Accelerating FCN Segmentation from 2000ms to 32ms (0.5 FPS → 31 FPS)
This post outlines how I optimized a Fully Convolutional Network (FCN) segmentation pipeline — from 0.5 FPS (~2000ms per frame) to 31 FPS in real-time.
The numbers may not be exact (based on memory), but the key takeaways should still be clear. Also, the goal of this experiment was not to optimize segmentation accuracy, but to achieve real-time inference speed.
Model Overview
The model is an FCN with a ResNet-101 backbone, pre-trained on a subset of COCO 2017 using only the 20 classes that overlap with Pascal VOC. Again — the goal is speed, not accuracy.
Pipeline Overview
ROS2 Image Msg → Convert to OpenCV Matrix → Run FCN Inference → Decode Segmentation Mask → Apply Colormap → Publish to ROS2 Topic
Optimization Steps
Step 0: Baseline — Naive CPU Pipeline (~2000ms, 0.5 FPS)
The entire pipeline ran on CPU to establish a baseline. It took over 2000ms per frame, with inference alone accounting for ~1500ms. The inference step was the obvious bottleneck.
Step 1: Move Inference to GPU via LibTorch (~70ms)
I ported the model to GPU using LibTorch C++ and loaded the .pth file directly. Inference dropped to under 70ms — a massive improvement, but still not real-time.
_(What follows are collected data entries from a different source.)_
Q: What does r2SCAN+rVV10 give for orthorhombic cesium copper tribromide (CsCuBr3) in #20?
A: The spin polarisation of the current along its most favourable direction is 0.0 %.

Q: What does r2SCAN give for double perovskite IrLiO6Sm2?
A: The spin polarisation of the current along its most favourable direction is 0.0 %, the largest altermagnetic splitting between spin-up and spin-down bands is 0.00 eV, the avg. altermagnetic splitting ΔE_avg is 0.000 eV and the altermagnetic (AM) stabilisation energy ΔE = min(E_non-AM) − min(EAM) is -19.2 meV per magnetic atom.

Q: What does r2SCAN+U give for monoclinic F5Li2Mn in #15?
A: The spin polarisation of the current along its most favourable direction is 0.0 %, the largest altermagnetic splitting between spin-up and spin-down bands is 0.00 eV, the avg. altermagnetic splitting ΔE_avg is 0.000 eV and the altermagnetic (AM) stabilisation energy ΔE = min(E_non-AM) − min(EAM) is -0.4 meV per magnetic atom.

Q: What does r2SCAN+rVV10 give for monoclinic Fe2KS4Tc in #8?
A: The spin polarisation of the current along its most favourable direction is 0.0 %, the largest altermagnetic splitting between spin-up and spin-down bands is 0.00 eV and the avg. altermagnetic splitting ΔE_avg is 0.000 eV.

Q: What does r2SCAN+U give for Ni2F5 in C2/c?
A: The spin polarisation of the current along its most favourable direction is 0.0 %, the largest altermagnetic splitting between spin-up and spin-down bands is 0.00 eV, the avg. altermagnetic splitting ΔE_avg is 0.000 eV and the altermagnetic (AM) stabilisation energy ΔE = min(E_non-AM) − min(EAM) is -6.2 meV per magnetic atom.

Q: What does r2SCAN give for BaRuO4 in Cc?
A: The spin polarisation of the current along its most favourable direction is 0.0 %, the largest altermagnetic splitting between spin-up and spin-down bands is 0.00 eV, the avg. altermagnetic splitting ΔE_avg is 0.000 eV and the altermagnetic (AM) stabilisation energy ΔE = min(E_non-AM) − min(EAM) is -3.4 meV per magnetic atom.

Task: estimate the r2SCAN+U result for orthorhombic F4FeLi in #18.
Answer: spin polarisation of the current along its most favourable direction 0.0 %, largest altermagnetic splitting between spin-up and spin-down bands 0.00 eV, avg. altermagnetic splitting ΔE_avg 0.000 eV and altermagnetic (AM) stabilisation energy ΔE = min(E_non-AM) − min(EAM) -0.3 meV per magnetic atom

Task: estimate the r2SCAN+U result for orthorhombic lithium iron silicate (Li2FeSiO4) in #31.
Answer: spin polarisation of the current along its most favourable direction 0.0 %, largest altermagnetic splitting between spin-up and spin-down bands 0.00 eV, avg. altermagnetic splitting ΔE_avg 0.000 eV and altermagnetic (AM) stabilisation energy ΔE = min(E_non-AM) − min(EAM) -3.6 meV per magnetic atom

Task: estimate the r2SCAN+U result for orthorhombic LiMnO4V in #63.
Answer: spin polarisation of the current along its most favourable direction 0.0 %, largest altermagnetic splitting between spin-up and spin-down bands 0.00 eV, avg. altermagnetic splitting ΔE_avg 0.000 eV and altermagnetic (AM) stabilisation energy ΔE = min(E_non-AM) − min(EAM) -2.7 meV per magnetic atom

Task: estimate the r2SCAN result for monoclinic Mn2NaO6Sb in #12.
Answer: spin polarisation of the current along its most favourable direction 0.0 %, largest altermagnetic splitting between spin-up and spin-down bands 0.00 eV and avg. altermagnetic splitting ΔE_avg 0.000 eV

Q: What does r2SCAN+rVV10 give for Cu2Mg4TiO8 in I4/mmm?
A: The spin polarisation of the current along its most favourable direction is 0.0 %, the largest altermagnetic splitting between spin-up and spin-down bands is 0.00 eV and the avg. altermagnetic splitting ΔE_avg is 0.000 eV.

Q: What does r2SCAN+rVV10 give for monoclinic CoO4Te in #14?
A: The spin polarisation of the current along its most favourable direction is 0.0 %, the largest altermagnetic splitting between spin-up and spin-down bands is 0.00 eV, the avg. altermagnetic splitting ΔE_avg is 0.000 eV and the altermagnetic (AM) stabilisation energy ΔE = min(E_non-AM) − min(EAM) is -9.5 meV per magnetic atom.

Task: estimate the r2SCAN result for perovskite CaCoH3.
Answer: spin polarisation of the current along its most favourable direction 0.0 %, largest altermagnetic splitting between spin-up and spin-down bands 0.00 eV and avg. altermagnetic splitting ΔE_avg 0.000 eV

Task: estimate the r2SCAN+U+rVV10 result for tetragonal Br6ClCsMo2 in #141.
Answer: spin polarisation of the current along its most favourable direction 0.0 %, largest altermagnetic splitting between spin-up and spin-down bands 0.00 eV, avg. altermagnetic splitting ΔE_avg 0.000 eV and altermagnetic (AM) stabilisation energy ΔE = min(E_non-AM) − min(EAM) -1.4 meV per magnetic atom

Task: estimate the r2SCAN result for orthorhombic AlO4Ru in #30.
Answer: spin polarisation of the current along its most favourable direction 0.0 %, largest altermagnetic splitting between spin-up and spin-down bands 0.00 eV, avg. altermagnetic splitting ΔE_avg 0.000 eV and altermagnetic (AM) stabilisation energy ΔE = min(E_non-AM) − min(EAM) -20.0 meV per magnetic atom

Task: estimate the r2SCAN+U result for monoclinic F7FeMnNa in #9.
Answer: spin polarisation of the current along its most favourable direction 0.0 %, largest altermagnetic splitting between spin-up and spin-down bands 0.00 eV, avg. altermagnetic splitting ΔE_avg 0.000 eV and altermagnetic (AM) stabilisation energy ΔE = min(E_non-AM) − min(EAM) 0.0 meV per magnetic atom

Task: estimate the r2SCAN result for orthorhombic lithium chromate(V) (Li3CrO4) in #31.
Answer: spin polarisation of the current along its most favourable direction 0.0 %, largest altermagnetic splitting between spin-up and spin-down bands 0.00 eV, avg. altermagnetic splitting ΔE_avg 0.000 eV and altermagnetic (AM) stabilisation energy ΔE = min(E_non-AM) − min(EAM) -11.5 meV per magnetic atom

Task: estimate the r2SCAN+U result for tetragonal O4TcV in #109.
Answer: spin polarisation of the current along its most favourable direction 0.0 %, largest altermagnetic splitting between spin-up and spin-down bands 0.00 eV, avg. altermagnetic splitting ΔE_avg 0.000 eV and altermagnetic (AM) stabilisation energy ΔE = min(E_non-AM) − min(EAM) -19.5 meV per magnetic atom

Q: What does r2SCAN+U give for orthorhombic CrGeLiO4 in #63?
A: The spin polarisation of the current along its most favourable direction is 0.0 %, the largest altermagnetic splitting between spin-up and spin-down bands is 0.00 eV, the avg. altermagnetic splitting ΔE_avg is 0.000 eV and the altermagnetic (AM) stabilisation energy ΔE = min(E_non-AM) − min(EAM) is -0.9 meV per magnetic atom.

Task: estimate the r2SCAN result for tetragonal CuF6K2Pd in #139.
Answer: spin polarisation of the current along its most favourable direction 0.0 %, largest altermagnetic splitting between spin-up and spin-down bands 0.00 eV and avg. altermagnetic splitting ΔE_avg 0.000 eV

Task: estimate the r2SCAN+U result for triclinic CrMoO7V in #2.
Answer: spin polarisation of the current along its most favourable direction 0.0 %, largest altermagnetic splitting between spin-up and spin-down bands 0.00 eV and avg. altermagnetic splitting ΔE_avg 0.000 eV

Q: What does r2SCAN give for Mn2NbN3 in Cc?
A: The spin polarisation of the current along its most favourable direction is 0.0 %, the largest altermagnetic splitting between spin-up and spin-down bands is 0.00 eV, the avg. altermagnetic splitting ΔE_avg is 0.000 eV and the altermagnetic (AM) stabilisation energy ΔE = min(E_non-AM) − min(EAM) is -3.3 meV per magnetic atom.

Q: What does r2SCAN give for triclinic CuF6MnRb in #2?
A: The spin polarisation of the current along its most favourable direction is 0.0 %, the largest altermagnetic splitting between spin-up and spin-down bands is 0.00 eV and the avg. altermagnetic splitting ΔE_avg is 0.000 eV.

Q: What does r2SCAN+rVV10 give for cubic KO3Os?
A: The spin polarisation of the current along its most favourable direction is 0.0 %, the largest altermagnetic splitting between spin-up and spin-down bands is 0.00 eV and the avg. altermagnetic splitting ΔE_avg is 0.000 eV.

Simulation summary

[r2SCAN meta-GGA] Rb2LiLuF6 in Fm-3m: Rb 4p orbital occupancy per atom = 5.9, barycentre of the filled part of the Rb 4p band referenced to the valence band edge Ev = -7.54 eV, Lu 5d orbital occupancy per atom = 1.1, barycentre of the filled part of the Lu 5d band referenced to the valence band edge Ev = -2.41 eV, Lu 4f orbital occupancy per atom = 14, barycentre of the filled part of the Lu 4f band referenced to the valence band edge Ev = -0.34 eV
[r2SCAN+rVV10] La5AuSe8 in I-4: La 5d orbital occupancy per atom = 1.8, La 4f orbital occupancy per atom = 0.2, barycentre of the filled part of the La 4f band referenced to the valence band edge Ev = -1.88 eV, Au 5d orbital occupancy per atom = 9.8, barycentre of the filled part of the Au 5d band referenced to the valence band edge Ev = -2.83 eV, Se 4p orbital occupancy per atom = 4.6
[r2SCAN meta-GGA] CuRhS2 in R-3m: Cu 3d orbital occupancy per atom = 9.7, barycentre of the filled part of the Cu 3d band referenced to the valence band edge Ev = -1.89 eV, Rh 4d orbital occupancy per atom = 7.8, barycentre of the filled part of the Rh 4d band referenced to the valence band edge Ev = -2.53 eV, S 3p orbital occupancy per atom = 4.5, barycentre of the filled part of the S 3p band referenced to the valence band edge Ev = -3.84 eV
[r2SCAN+rVV10] Ca2YSe3 in P-3m1: Y 4d orbital occupancy per atom = 2.1, Se 4p orbital occupancy per atom = 5.1, band center ε_4p − EF of occupied Se states = -4.59 eV
[r2SCAN meta-GGA] Ti3PtC2 in P63/mmc: Ti 3d orbital occupancy per atom = 2.8, band center ε_3d − EF of occupied Ti states = -2.96 eV, Pt 5d orbital occupancy per atom = 9.0, band center ε_5d − EF of occupied Pt states = -3.74 eV, C 2p orbital occupancy per atom = 3.4, band center ε_2p − EF of occupied C states = -3.44 eV
[r2SCAN meta-GGA] Co2Pd2Pt5 in P-1: Co 3d orbital occupancy per atom = 7.6, band center ε_3d − EF of occupied Co states = -2.83 eV, Pd 4d orbital occupancy per atom = 9.3, band center ε_4d − EF of occupied Pd states = -3.01 eV, Pt 5d orbital occupancy per atom = 9.0, band center ε_5d − EF of occupied Pt states = -3.41 eV
[r2SCAN meta-GGA] PdInIrO6 in P-31c: Pd 4d orbital occupancy per atom = 7.9, band center ε_4d − EF of occupied Pd states = -4.72 eV, In 5s orbital occupancy per atom = 0.6, band center ε_5s − EF of occupied In states = -6.44 eV, In 5p orbital occupancy per atom = 0.7, band center ε_5p − EF of occupied In states = -5.25 eV
[r2SCAN+rVV10] K4Sb3 in Cmcm: K 3p orbital occupancy per atom = 6.0, band center ε_3p − EF of occupied K states = -14.80 eV, Sb 5s orbital occupancy per atom = 1.7, band center ε_5s − EF of occupied Sb states = -8.54 eV, Sb 5p orbital occupancy per atom = 4.0, band center ε_5p − EF of occupied Sb states = -1.60 eV
[r2SCAN meta-GGA] orthorhombic perovskite samarium scandate: Sm 5d orbital occupancy per atom = 1.2, barycentre of the filled part of the Sm 5d band referenced to the valence band edge Ev = -2.17 eV, Sc 3d orbital occupancy per atom = 1.2, barycentre of the filled part of the Sc 3d band referenced to the valence band edge Ev = -2.18 eV, O 2p orbital occupancy per atom = 4.9, barycentre of the filled part of the O 2p band referenced to the valence band edge Ev = -1.58 eV
[r2SCAN meta-GGA] Y5CuPb3 in P6_3/mcm: Y 4d orbital occupancy per atom = 2.0, band center ε_4d − EF of occupied Y states = -1.84 eV, Cu 3d orbital occupancy per atom = 9.7, band center ε_3d − EF of occupied Cu states = -3.34 eV, Pb 6s orbital occupancy per atom = 1.5, band center ε_6s − EF of occupied Pb states = -8.90 eV
[r2SCAN meta-GGA] 1:2 ordered perovskite barium calcium tantalate: Ba 5p orbital occupancy per atom = 5.9, barycentre of the filled part of the Ba 5p band referenced to the valence band edge Ev = -10.67 eV, Ta 5d orbital occupancy per atom = 2.4, barycentre of the filled part of the Ta 5d band referenced to the valence band edge Ev = -3.21 eV, O 2p orbital occupancy per atom = 5.1, barycentre of the filled part of the O 2p band referenced to the valence band edge Ev = -1.77 eV
[r2SCAN meta-GGA] SrRhIrAs2 in I-4m2: Rh 4d orbital occupancy per atom = 8.2, band center ε_4d − EF of occupied Rh states = -3.40 eV, Ir 5d orbital occupancy per atom = 7.9, band center ε_5d − EF of occupied Ir states = -3.66 eV, As 4s orbital occupancy per atom = 1.7, band center ε_4s − EF of occupied As states = -12.20 eV
[r2SCAN meta-GGA] LaYGe3 in Cmcm: La 5d orbital occupancy per atom = 2.1, band center ε_5d − EF of occupied La states = -2.38 eV, La 4f orbital occupancy per atom = 0.2, band center ε_4f − EF of occupied La states = -1.47 eV, Y 4d orbital occupancy per atom = 2.1, band center ε_4d − EF of occupied Y states = -2.31 eV
[r2SCAN meta-GGA] Rh2TaIn in I4/mmm: Rh 4d orbital occupancy per atom = 8.3, band center ε_4d − EF of occupied Rh states = -3.31 eV, Ta 5d orbital occupancy per atom = 3.7, band center ε_5d − EF of occupied Ta states = -3.43 eV, In 5s orbital occupancy per atom = 1.1, band center ε_5s − EF of occupied In states = -7.32 eV
[r2SCAN+U] Sn2VF6 in P-3m1: F 2p orbital occupancy per atom = 5.6, barycentre of the filled part of the F 2p band referenced to the valence band edge Ev = -6.00 eV
[r2SCAN meta-GGA] potassium metagermanate in Cmc2_1: K 3p orbital occupancy per atom = 6.0, barycentre of the filled part of the K 3p band referenced to the valence band edge Ev = -11.63 eV, Ge 4s orbital occupancy per atom = 0.6, barycentre of the filled part of the Ge 4s band referenced to the valence band edge Ev = -6.52 eV, Ge 4p orbital occupancy per atom = 1.0, barycentre of the filled part of the Ge 4p band referenced to the valence band edge Ev = -3.23 eV
[r2SCAN meta-GGA] Hf2Au3 in P4/nmm: Hf 5d orbital occupancy per atom = 3.1, band center ε_5d − EF of occupied Hf states = -2.75 eV, Au 5d orbital occupancy per atom = 9.5, band center ε_5d − EF of occupied Au states = -5.52 eV
[r2SCAN meta-GGA] BaYb2O4 in Pnma: O 2p orbital occupancy per atom = 5.0, barycentre of the filled part of the O 2p band referenced to the valence band edge Ev = -2.37 eV
[r2SCAN meta-GGA] Ho5Ga3 in P6_3/mcm: Ho 5d orbital occupancy per atom = 1.9, band center ε_5d − EF of occupied Ho states = -1.40 eV, Ga 4s orbital occupancy per atom = 1.2, band center ε_4s − EF of occupied Ga states = -5.93 eV, Ga 4p orbital occupancy per atom = 2.5, band center ε_4p − EF of occupied Ga states = -1.28 eV
[r2SCAN meta-GGA] BaPd2SnS4 in I-42m: Ba 5p orbital occupancy per atom = 6.0, band center ε_5p − EF of occupied Ba states = -12.97 eV, Pd 4d orbital occupancy per atom = 9.2, band center ε_4d − EF of occupied Pd states = -2.45 eV, Sn 5s orbital occupancy per atom = 1.3, band center ε_5s − EF of occupied Sn states = -8.64 eV
[r2SCAN meta-GGA] TiNbCr4 in F-43m: Ti 3d orbital occupancy per atom = 2.7, band center ε_3d − EF of occupied Ti states = -1.75 eV, Nb 4d orbital occupancy per atom = 4.2, band center ε_4d − EF of occupied Nb states = -2.20 eV, Cr 3d orbital occupancy per atom = 5.2, band center ε_3d − EF of occupied Cr states = -2.02 eV
[r2SCAN+U+rVV10] C7H10CoN2O11 in P-1: N 2p orbital occupancy per atom = 1.8, barycentre of the filled part of the N 2p band referenced to the valence band edge Ev = -8.41 eV, H 1s orbital occupancy per atom = 0.4, barycentre of the filled part of the H 1s band referenced to the valence band edge Ev = -7.50 eV, Co 3d orbital occupancy per atom = 7.2, barycentre of the filled part of the Co 3d band referenced to the valence band edge Ev = -2.22 eV
[r2SCAN meta-GGA] CdZn4Se4S in Imm2: S 3p orbital occupancy per atom = 5.2, barycentre of the filled part of the S 3p band referenced to the valence band edge Ev = -2.61 eV
[r2SCAN+rVV10] C13H14Cl2SiZr in P-1: Zr 4d orbital occupancy per atom = 2.4, Si 3p orbital occupancy per atom = 1.9, C 2p orbital occupancy per atom = 3.2, H 1s orbital occupancy per atom = 0.7, barycentre of the filled part of the H 1s band referenced to the valence band edge Ev = -5.63 eV, Cl 3p orbital occupancy per atom = 5.5
[r2SCAN+U] Cu2Ge3O8 in C2/m: O 2p orbital occupancy per atom = 5.0, barycentre of the filled part of the O 2p band referenced to the valence band edge Ev = -3.12 eV
[r2SCAN meta-GGA] MgFeP in P4/nmm: Fe 3d orbital occupancy per atom = 6.8, band center ε_3d − EF of occupied Fe states = -3.06 eV, P 3p orbital occupancy per atom = 4.6, band center ε_3p − EF of occupied P states = -4.33 eV
[r2SCAN+U] MnInF3 in Ama2: F 2p orbital occupancy per atom = 5.7, barycentre of the filled part of the F 2p band referenced to the valence band edge Ev = -4.91 eV
[r2SCAN meta-GGA] Li4UPu3Se8 in R-3m: U 6d orbital occupancy per atom = 2.1, U 5f orbital occupancy per atom = 3.1, Pu 6d orbital occupancy per atom = 2.0, Pu 5f orbital occupancy per atom = 5.3, Se 4p orbital occupancy per atom = 4.7
[r2SCAN meta-GGA] Ni3Sb2S2 in I2_13: Ni 3d orbital occupancy per atom = 8.8, band center ε_3d − EF of occupied Ni states = -2.35 eV, Sb 5s orbital occupancy per atom = 1.8, band center ε_5s − EF of occupied Sb states = -9.64 eV, Sb 5p orbital occupancy per atom = 3.2, band center ε_5p − EF of occupied Sb states = -3.82 eV
[r2SCAN meta-GGA] BiRhO3 in C2/m: O 2p orbital occupancy per atom = 4.9, barycentre of the filled part of the O 2p band referenced to the valence band edge Ev = -4.61 eV
[r2SCAN meta-GGA] TaNiRh in P6_3/mmc: Ta 5d orbital occupancy per atom = 3.9, band center ε_5d − EF of occupied Ta states = -3.61 eV, Ni 3d orbital occupancy per atom = 8.8, band center ε_3d − EF of occupied Ni states = -2.86 eV, Rh 4d orbital occupancy per atom = 8.2, band center ε_4d − EF of occupied Rh states = -3.57 eV
[r2SCAN+rVV10] Rb2PbHfS4 in C2/c: Rb 4p orbital occupancy per atom = 6.0, barycentre of the filled part of the Rb 4p band referenced to the valence band edge Ev = -10.84 eV, Pb 6s orbital occupancy per atom = 1.9, barycentre of the filled part of the Pb 6s band referenced to the valence band edge Ev = -6.59 eV, Pb 6p orbital occupancy per atom = 1.5, Hf 5d orbital occupancy per atom = 2.5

Step 2: TensorRT Acceleration (~30ms)
I converted the model to ONNX, then compiled it into a TensorRT engine. Despite minor precision loss, inference dropped to under 30ms. This was the single biggest speed gain in the pipeline.
Step 3: Memory Optimization & Streaming (Minor Gain)
Two additional optimizations were tried:
- Switched to CUDA async memory copies
- Experimented with TensorRT multi-streaming
Multi-streaming had little effect since I'm processing one image at a time — batched workloads would benefit more. I switched back to single streaming. At this point, inference was highly optimized with little room left to improve.
Step 4: GPU Decode & Colormap (~1.5ms)
The next bottlenecks were decoding the segmentation mask and applying the colormap — both running on CPU and taking ~80ms total. I rewrote both as a custom CUDA kernel, running fully on GPU. This reduced the combined time to ~1.5ms.
Step 5: ROS Image to GPU — Zero-Copy Input
Finally, I optimized the ROS input stage by converting the image directly to GPU memory, eliminating an unnecessary copy step. The entire pipeline now runs on the GPU — from input to output.
Results
| Step | Change | Latency | FPS |
|---|---|---|---|
| Baseline | CPU pipeline | ~2000ms | 0.5 |
| Step 1 | GPU inference (LibTorch) | ~70ms | ~14 |
| Step 2 | TensorRT engine | ~30ms | ~33 |
| Step 3 | Async copies + streaming | ~30ms | ~33 |
| Step 4 | CUDA decode + colormap | ~1.5ms saved | — |
| Step 5 | Zero-copy ROS input | ~32ms | 31 |
Through a series of focused optimizations — CPU baseline, GPU inference, TensorRT acceleration, GPU decode, and zero-copy input — I achieved 31 FPS real-time performance.
Every millisecond mattered. And it all added up.